Finding the global maximum of sum-of-exponentials

262 Views Asked by At

Problem: find $R$ that maximizes the following: $$f(R) = \sum_{i} k_i \exp^{-y_i^T R x_i}\\ k_i \in \mathbb{R},\; y_i, x_i \in \mathbb{R}^2\\ R \in SO(2)\;\; (\text{i.e. 2D rotation matrix (2x2, orthogonal, det=1})$$

I'd like to understand how to solve the above problem. I've described the problem for 2 dimensions to keep it simple, but I believe that a solution would generalize to higher dimensions (please correct me if I'm wrong about this).

I would like to understand the different aspects of this problem:

(1) if there is a global minimum or not

(2) can the (global) solution be found in closed form (if so, how?)

(3) how to solve with gradient descent (or other technique), if no closed form solution.

I'm happy to provide clarification if the problem formulation is unclear (this is my first post so apologies in advance if I'm not following the guidelines properly)

Thanks!!

2

There are 2 best solutions below

3
On

Given $x_i$, $y_i$, and $k_i$, you can rewrite the expression for $f(R)$. The rotations in two dimensions are described by a matrix with a simple form. If you do a rotation by $\theta$, the rotation matrix is $$R(\theta)=\begin{pmatrix}\cos\theta&-\sin\theta\\\sin\theta & \cos\theta\end{pmatrix}$$ With this, $$f(R)=f(\theta)=\sum_ik_i\exp{[(y_{i1}x_{i1}-y_{i2}x_{i2})\cos\theta+(y_{i2}x_{i1}-y_{i1}x_{i2})\sin\theta]}$$ The above function is continuous in $\theta$, and has a periodicity of $2\pi$. Unless it is constant, it means that it has a minimum in the interval $[0,2\pi)$. That's the answer to question 1.

You can take the derivative with respect to $\theta$ and equate it to $0$. Unfortunately, it looks pretty complicated, with a summation of exponentials multiplied by trigonometric functions. I'm not sure it can be simplified in such a way to get a nice closed form solution. The nice thing is that you can write out this equation, and solve it numerically. My guess that even something simple might work fine. Look up Newton's method.

0
On

For the general problem $(n\geq 2)$:
Since the set of orthogonal matrices is compact, a global minimum exists.
A closed form solution is unlikely to exist. And there are probably multiple local minima in general.

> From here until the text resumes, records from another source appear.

Relaxed structures from a DFT study of these cases:
- (tert-butyl)(dimethylamino)dimethylsilane adsorbed on amorphous Al2O3 with 7.2 OH per nm²
- the reaction O-H* + SiMe2(tBu)(NMe2) → O-SiMe2(tBu)* + HNMe2 (SiMe2(tBu)(NMe2) = (tert-butyl)(dimethylamino)dimethylsilane) on amorphous Al2O3 with 7.2 OH per nm²
- the reaction SiMe2(tBu)(NMe2) → SiMe2(tBu)* + NMe2* (SiMe2(tBu)(NMe2) = (tert-butyl)(dimethylamino)dimethylsilane) on amorphous Al2O3 with 7.2 OH per nm²

They can include metastable forms and reference structures, such as a clean host or a free molecule. Learned potentials proposed many of the starting structures, and made any amorphous part.

A slab (Al36C8H35NO61Si), relaxed in r2SCAN+rVV10 with the first 52 atoms held:
142
Lattice="10.3634 0 0 -0.0736 10.699 0 0 0 32.5" pbc="T T F"
H 0.559 4.656 6
H 9.607 0.713 6.198
H 5.632 10.403 6.731
O 0.467 5.129 6.828
O 9.748 10.666 6.761
H 9.216 6.821 7.071
O 5.081 10.394 7.52
H 5.85 3.325 7.611
H 1.074 0.032 7.696
O 8.667 6.339 7.703
O 9.895 2.857 7.856
O 7.309 9.059 7.923
O 7.394 1.112 8.008
O 5.21 2.731 8.013
O 2.407 3.369 8.13
Al 9.449 4.684 8.081
Al 1.776 5.05 8.104
O 2.843 6.349 8.106
Al 8.641 10.293 8.097
O 1.708 0.529 8.281
Al 1.059 2.227 8.485
Al 5.694 1.061 8.626
O 7.882 4.029 8.639
O 9.609 8.793 8.656
Al 8.473 2.212 8.85
Al 5.698 9.097 8.78
Al 8.071 7.672 8.858
O 3.776 9.044 9.201
Al 3.864 3.176 9.336
O 0.419 4.942 9.326
O 9.387 0.712 9.424
Al 3.141 7.388 9.432
O 4.031 1.361 9.509
O 6.329 7.542 9.528
Al 2.936 10.63 9.5
O 5.972 10.427 9.972
Al 6.879 4.149 10.114
O 0.801 2.328 10.245
O 5.134 4.168 10.174
Al 10.305 8.272 10.16
O 1.593 7.613 10.329
O 9.011 7.104 10.36
O 7.605 2.534 10.503
O 2.728 4.054 10.619
Al 0.226 0.58 10.739
O 4.096 6.629 10.674
Al 0.954 4.024 10.782
O 1.936 10.629 10.955
O 7.274 5.504 11.122
Al 5.875 6.843 11.183
O 9.971 9.604 11.252
Al 4.009 4.947 11.604
Al 5.885 10.103 11.645
Al 8.893 5.932 11.689
O 10.062 4.552 11.936
Al 8.01 1.798 12.087
Al 2.006 7.296 12.082
O 9.724 1.292 12.206
O 6.37 8.435 12.217
O 4.388 10.561 12.5
O 6.877 0.539 12.589
O 2.48 5.66 12.565
O 5.239 5.963 12.618
O 0.324 7.49 12.688
Al 2.557 10.399 12.683
O 4.505 3.575 12.783
Al 10.103 9.162 12.909
O 2.782 8.544 13.064
O 2.294 1.463 13.312
O 7.65 3.033 13.278
O 8.679 6.026 13.446
O 0.907 10.255 13.521
Al 0.4 1.244 13.698
Al 3.524 2.55 13.798
Al 6.019 3.364 13.798
Al 9.634 4.467 13.825
Al 7.084 8.44 13.906
Al 5.385 0.22 14.037
O 8.829 8.692 14.008
O 0.1 2.918 14.302
Al 2.255 5.423 14.295
Al 5.17 6.136 14.324
Al 9.934 7.052 14.427
O 5.076 1.907 14.509
O 0.562 5.532 14.572
H 1.628 3.372 14.835
O 2.572 3.722 14.792
O 6.632 9.958 14.806
O 3.512 6.555 14.878
O 6.473 7.143 14.901
Al 2.865 8.342 14.932
O 3.903 10.002 14.912
O 9.494 0.815 15.001
O 5.957 4.68 14.95
O 1.018 8.051 15.177
O 8.612 4.234 15.377
Al 9.044 2.527 15.474
Al 7.47 5.608 15.717
Al 8.073 10.59 15.664
O 8.92 6.809 15.943
H 3.938 10.027 15.886
H 0.923 8.171 16.131
O 7.572 1.599 16.167
H 8.631 7.642 16.345
H 6.702 1.939 16.389
O 3.042 8.576 16.708
O 8.51 9.604 17.004
O 9.987 2.812 17.123
H 4.885 5.59 17.229
H 3.386 7.849 17.227
N 6.965 5.497 17.488
H 9.604 3.589 17.563
H 10.132 2.12 17.787
C 5.628 5.213 17.938
H 0.393 0.496 17.956
H 10.019 7.092 18.014
H 5.427 4.129 18.064
H 8.944 5.285 18.115
H 0.766 8.423 18.344
H 8.109 1.393 18.503
C 7.927 5.049 18.454
H 6.898 7.607 18.588
Si 8.764 9.176 18.566
H 7.858 3.959 18.663
C 10.186 7.959 18.652
H 5.419 5.682 18.915
C 0.366 0.475 19.055
C 7.186 8.447 19.231
H 6.374 9.179 19.211
H 1.111 10.511 19.338
H 7.813 5.541 19.436
C 8.33 1.089 19.528
H 0.62 1.467 19.457
C 9.309 10.678 19.6
H -0.041 7.596 19.674
H 7.386 0.769 19.976
H 8.663 1.977 20.083
H 7.287 8.079 20.255
C 9.492 10.283 21.07
H 10.233 9.49 21.191
H 8.554 9.94 21.512
H 9.908 0.445 21.656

You can find a minimum from a starting point using the the gradient descent or a similar method by considering the Frobenius inner product on $M_n(\mathbb R)$.
If your current position is $R$, the tangent space of $SO(n)$ at $R$ is the space $R\times \text{Skew}_n$,
which has an orthonormal basis $$\mathrm r_{ij} = \frac{R(\mathrm e_{ij} - \mathrm e_{ji})}{\sqrt 2} ;\; i < j$$ The gradient is then $\sum_{i,j} \nabla_{\mathrm r_{ij}} f(R) \mathrm r_{ij}$ where $\nabla_{\mathrm r_{ij}} f(R)$ is the directional derivative of $f$ at $R$ along $\mathrm r_{ij}$, which is relatively simple to compute in this case.